--- Work instruction ---
The expected answer is the set of lines in the data below between the line holding "Bi4O2(SO4)S3 (C2)" and the line holding "Bi3GaAg3Sc (#8)", inclusive, written out exactly.

--- Input data ---
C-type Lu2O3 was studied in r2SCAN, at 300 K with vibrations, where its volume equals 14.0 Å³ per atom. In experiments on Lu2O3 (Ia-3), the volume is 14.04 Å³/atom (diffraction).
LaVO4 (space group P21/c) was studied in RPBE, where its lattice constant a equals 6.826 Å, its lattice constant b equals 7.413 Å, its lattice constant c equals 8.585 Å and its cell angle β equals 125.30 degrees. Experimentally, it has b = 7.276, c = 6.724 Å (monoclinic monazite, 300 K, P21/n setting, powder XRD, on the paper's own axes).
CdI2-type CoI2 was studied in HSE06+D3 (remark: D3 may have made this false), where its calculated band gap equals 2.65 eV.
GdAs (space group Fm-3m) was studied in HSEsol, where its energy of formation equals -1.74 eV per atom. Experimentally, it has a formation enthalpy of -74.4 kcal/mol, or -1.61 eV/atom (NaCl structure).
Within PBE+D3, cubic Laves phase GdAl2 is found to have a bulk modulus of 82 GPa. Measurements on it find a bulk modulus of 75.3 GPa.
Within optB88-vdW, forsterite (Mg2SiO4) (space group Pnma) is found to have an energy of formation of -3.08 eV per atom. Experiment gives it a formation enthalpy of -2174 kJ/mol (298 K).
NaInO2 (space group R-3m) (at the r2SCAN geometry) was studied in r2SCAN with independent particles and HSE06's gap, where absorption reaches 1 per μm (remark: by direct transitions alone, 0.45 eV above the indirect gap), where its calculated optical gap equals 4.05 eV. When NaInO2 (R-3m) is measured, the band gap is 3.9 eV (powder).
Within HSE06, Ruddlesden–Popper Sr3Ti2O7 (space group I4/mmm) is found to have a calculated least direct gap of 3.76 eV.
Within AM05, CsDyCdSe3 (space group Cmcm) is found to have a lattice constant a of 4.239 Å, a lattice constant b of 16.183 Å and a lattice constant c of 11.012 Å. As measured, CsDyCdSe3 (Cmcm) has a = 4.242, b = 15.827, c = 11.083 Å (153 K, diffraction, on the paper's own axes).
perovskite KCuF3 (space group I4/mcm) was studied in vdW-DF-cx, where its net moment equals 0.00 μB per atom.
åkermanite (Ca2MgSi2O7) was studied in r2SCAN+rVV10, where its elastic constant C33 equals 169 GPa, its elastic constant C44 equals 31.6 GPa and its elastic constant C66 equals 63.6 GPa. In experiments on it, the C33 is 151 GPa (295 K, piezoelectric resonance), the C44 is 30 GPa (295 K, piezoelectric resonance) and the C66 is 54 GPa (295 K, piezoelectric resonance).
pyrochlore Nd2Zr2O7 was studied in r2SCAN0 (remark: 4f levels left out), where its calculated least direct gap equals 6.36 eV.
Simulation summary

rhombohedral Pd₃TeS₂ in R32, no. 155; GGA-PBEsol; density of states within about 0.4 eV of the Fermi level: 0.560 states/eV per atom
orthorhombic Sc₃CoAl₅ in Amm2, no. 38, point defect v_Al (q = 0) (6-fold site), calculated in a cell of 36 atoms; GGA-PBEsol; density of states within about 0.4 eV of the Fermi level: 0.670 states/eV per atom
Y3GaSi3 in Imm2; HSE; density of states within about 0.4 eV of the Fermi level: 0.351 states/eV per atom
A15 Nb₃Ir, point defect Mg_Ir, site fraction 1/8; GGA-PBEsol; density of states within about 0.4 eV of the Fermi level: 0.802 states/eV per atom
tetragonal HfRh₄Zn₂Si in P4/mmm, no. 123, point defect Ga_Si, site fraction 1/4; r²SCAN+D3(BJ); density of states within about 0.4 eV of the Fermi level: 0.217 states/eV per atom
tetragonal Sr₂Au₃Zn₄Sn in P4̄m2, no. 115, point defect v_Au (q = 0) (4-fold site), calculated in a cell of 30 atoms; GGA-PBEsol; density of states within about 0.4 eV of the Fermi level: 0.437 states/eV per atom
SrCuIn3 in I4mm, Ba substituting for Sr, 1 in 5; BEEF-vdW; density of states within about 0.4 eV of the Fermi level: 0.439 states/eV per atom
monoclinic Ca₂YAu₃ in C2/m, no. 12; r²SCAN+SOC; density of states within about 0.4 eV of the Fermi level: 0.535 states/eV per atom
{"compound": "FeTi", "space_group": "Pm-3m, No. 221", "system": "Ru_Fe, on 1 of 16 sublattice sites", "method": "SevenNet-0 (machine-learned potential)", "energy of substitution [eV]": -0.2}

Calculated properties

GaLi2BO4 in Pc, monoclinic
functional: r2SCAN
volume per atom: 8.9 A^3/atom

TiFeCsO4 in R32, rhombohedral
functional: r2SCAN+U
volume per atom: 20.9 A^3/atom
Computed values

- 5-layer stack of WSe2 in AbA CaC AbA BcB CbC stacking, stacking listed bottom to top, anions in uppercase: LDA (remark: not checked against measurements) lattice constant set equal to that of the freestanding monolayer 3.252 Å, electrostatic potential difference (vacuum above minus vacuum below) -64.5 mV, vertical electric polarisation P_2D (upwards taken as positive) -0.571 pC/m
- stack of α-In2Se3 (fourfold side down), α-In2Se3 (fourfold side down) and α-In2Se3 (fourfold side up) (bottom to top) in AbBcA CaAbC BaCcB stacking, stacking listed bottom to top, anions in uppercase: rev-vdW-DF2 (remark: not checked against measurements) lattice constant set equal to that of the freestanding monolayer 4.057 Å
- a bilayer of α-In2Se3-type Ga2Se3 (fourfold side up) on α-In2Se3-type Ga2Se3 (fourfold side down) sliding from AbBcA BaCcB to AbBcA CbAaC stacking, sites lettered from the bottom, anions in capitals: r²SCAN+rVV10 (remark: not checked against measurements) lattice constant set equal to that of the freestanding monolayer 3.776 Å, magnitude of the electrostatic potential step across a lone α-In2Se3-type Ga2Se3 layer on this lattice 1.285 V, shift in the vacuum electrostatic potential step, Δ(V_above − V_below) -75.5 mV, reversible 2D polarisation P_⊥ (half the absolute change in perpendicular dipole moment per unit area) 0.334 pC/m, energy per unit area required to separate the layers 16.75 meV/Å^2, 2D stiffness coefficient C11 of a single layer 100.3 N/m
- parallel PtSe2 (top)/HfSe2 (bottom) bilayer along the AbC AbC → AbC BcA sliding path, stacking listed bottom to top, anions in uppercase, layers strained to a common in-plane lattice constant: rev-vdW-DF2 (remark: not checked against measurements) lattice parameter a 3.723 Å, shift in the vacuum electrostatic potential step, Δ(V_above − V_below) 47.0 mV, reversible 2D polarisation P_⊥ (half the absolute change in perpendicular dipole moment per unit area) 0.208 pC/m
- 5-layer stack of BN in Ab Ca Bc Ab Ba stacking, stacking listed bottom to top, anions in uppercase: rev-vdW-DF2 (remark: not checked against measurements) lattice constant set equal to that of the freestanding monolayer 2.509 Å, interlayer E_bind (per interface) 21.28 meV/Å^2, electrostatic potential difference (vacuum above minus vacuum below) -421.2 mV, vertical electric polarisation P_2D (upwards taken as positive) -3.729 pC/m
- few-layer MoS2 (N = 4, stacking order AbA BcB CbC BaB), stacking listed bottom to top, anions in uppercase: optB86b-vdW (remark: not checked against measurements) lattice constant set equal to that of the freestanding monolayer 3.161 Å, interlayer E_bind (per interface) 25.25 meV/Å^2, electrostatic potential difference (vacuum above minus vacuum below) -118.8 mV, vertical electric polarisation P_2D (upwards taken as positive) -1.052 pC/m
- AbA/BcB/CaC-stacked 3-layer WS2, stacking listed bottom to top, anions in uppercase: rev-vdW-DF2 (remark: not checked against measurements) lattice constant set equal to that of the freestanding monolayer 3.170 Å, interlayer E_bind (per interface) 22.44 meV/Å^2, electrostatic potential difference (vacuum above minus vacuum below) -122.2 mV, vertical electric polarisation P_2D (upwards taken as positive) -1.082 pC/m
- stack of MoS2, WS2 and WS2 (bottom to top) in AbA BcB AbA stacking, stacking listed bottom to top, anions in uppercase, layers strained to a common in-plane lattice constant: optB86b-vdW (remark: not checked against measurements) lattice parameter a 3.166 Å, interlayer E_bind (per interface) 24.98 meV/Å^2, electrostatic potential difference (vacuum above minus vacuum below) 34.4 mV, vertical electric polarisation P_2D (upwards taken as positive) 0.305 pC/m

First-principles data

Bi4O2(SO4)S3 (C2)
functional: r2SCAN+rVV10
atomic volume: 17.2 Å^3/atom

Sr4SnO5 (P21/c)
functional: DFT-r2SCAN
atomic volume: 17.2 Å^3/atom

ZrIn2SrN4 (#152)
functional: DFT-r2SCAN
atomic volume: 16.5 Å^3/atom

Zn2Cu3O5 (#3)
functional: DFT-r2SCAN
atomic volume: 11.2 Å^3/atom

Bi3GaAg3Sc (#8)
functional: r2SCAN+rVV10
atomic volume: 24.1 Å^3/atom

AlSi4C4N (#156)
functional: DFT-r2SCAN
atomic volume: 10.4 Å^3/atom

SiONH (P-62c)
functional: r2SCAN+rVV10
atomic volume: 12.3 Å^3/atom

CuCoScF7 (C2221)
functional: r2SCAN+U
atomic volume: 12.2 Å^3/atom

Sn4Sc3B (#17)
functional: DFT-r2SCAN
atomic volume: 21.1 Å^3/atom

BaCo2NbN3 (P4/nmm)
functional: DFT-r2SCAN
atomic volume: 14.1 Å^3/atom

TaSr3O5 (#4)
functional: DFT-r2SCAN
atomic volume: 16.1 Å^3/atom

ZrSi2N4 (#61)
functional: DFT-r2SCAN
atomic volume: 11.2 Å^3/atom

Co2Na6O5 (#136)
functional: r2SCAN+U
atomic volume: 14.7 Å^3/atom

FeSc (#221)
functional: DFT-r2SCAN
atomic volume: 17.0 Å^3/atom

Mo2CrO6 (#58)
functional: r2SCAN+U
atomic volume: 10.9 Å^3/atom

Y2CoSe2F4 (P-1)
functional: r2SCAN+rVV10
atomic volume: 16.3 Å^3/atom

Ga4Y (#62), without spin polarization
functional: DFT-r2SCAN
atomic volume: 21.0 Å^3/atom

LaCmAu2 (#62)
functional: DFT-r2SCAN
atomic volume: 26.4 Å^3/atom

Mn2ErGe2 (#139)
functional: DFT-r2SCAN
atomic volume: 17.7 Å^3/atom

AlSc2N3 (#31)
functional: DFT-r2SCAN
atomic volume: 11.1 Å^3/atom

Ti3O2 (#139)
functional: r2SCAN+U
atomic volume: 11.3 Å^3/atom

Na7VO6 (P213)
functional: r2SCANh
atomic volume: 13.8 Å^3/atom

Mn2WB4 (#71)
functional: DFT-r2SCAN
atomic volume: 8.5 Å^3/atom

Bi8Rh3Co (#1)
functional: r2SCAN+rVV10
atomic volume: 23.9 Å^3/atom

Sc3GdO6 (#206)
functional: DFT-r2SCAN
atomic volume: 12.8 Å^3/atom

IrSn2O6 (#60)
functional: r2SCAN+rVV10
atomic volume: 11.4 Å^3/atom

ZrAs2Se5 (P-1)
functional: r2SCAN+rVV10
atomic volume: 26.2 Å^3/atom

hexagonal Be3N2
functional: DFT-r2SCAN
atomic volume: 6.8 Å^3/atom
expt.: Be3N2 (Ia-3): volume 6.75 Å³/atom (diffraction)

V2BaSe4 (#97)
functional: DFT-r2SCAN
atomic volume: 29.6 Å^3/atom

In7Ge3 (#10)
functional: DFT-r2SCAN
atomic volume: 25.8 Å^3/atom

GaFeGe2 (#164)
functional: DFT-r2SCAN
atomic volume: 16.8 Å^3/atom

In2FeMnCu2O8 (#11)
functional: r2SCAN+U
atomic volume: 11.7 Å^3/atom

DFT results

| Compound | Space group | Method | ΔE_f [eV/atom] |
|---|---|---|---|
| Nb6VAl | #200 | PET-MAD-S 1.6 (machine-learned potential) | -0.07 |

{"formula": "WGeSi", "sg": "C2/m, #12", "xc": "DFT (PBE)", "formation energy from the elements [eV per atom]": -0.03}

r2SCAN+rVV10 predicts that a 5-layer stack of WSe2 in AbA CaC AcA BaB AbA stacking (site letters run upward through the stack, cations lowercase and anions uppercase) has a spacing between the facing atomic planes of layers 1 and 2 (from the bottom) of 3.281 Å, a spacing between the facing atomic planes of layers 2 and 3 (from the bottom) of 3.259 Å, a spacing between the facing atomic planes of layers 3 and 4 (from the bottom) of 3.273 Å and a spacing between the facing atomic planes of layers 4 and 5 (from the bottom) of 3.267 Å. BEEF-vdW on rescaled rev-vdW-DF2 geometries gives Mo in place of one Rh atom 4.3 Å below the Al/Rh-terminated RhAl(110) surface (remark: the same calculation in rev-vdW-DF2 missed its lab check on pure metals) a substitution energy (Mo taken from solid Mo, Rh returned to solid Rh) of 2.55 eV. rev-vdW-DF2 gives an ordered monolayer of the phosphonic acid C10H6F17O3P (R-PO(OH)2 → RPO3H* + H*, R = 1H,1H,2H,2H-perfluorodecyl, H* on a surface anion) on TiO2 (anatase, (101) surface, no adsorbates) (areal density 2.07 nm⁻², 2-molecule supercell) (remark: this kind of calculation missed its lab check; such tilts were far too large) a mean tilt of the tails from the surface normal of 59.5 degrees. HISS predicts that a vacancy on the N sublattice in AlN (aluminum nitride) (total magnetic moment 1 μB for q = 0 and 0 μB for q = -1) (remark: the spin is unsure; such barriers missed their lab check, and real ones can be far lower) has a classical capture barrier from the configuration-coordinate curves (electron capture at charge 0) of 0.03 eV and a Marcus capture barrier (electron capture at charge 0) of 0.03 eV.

--- Written response ---
Bi4O2(SO4)S3 (C2)
functional: r2SCAN+rVV10
atomic volume: 17.2 Å^3/atom

Sr4SnO5 (P21/c)
functional: DFT-r2SCAN
atomic volume: 17.2 Å^3/atom

ZrIn2SrN4 (#152)
functional: DFT-r2SCAN
atomic volume: 16.5 Å^3/atom

Zn2Cu3O5 (#3)
functional: DFT-r2SCAN
atomic volume: 11.2 Å^3/atom

Bi3GaAg3Sc (#8)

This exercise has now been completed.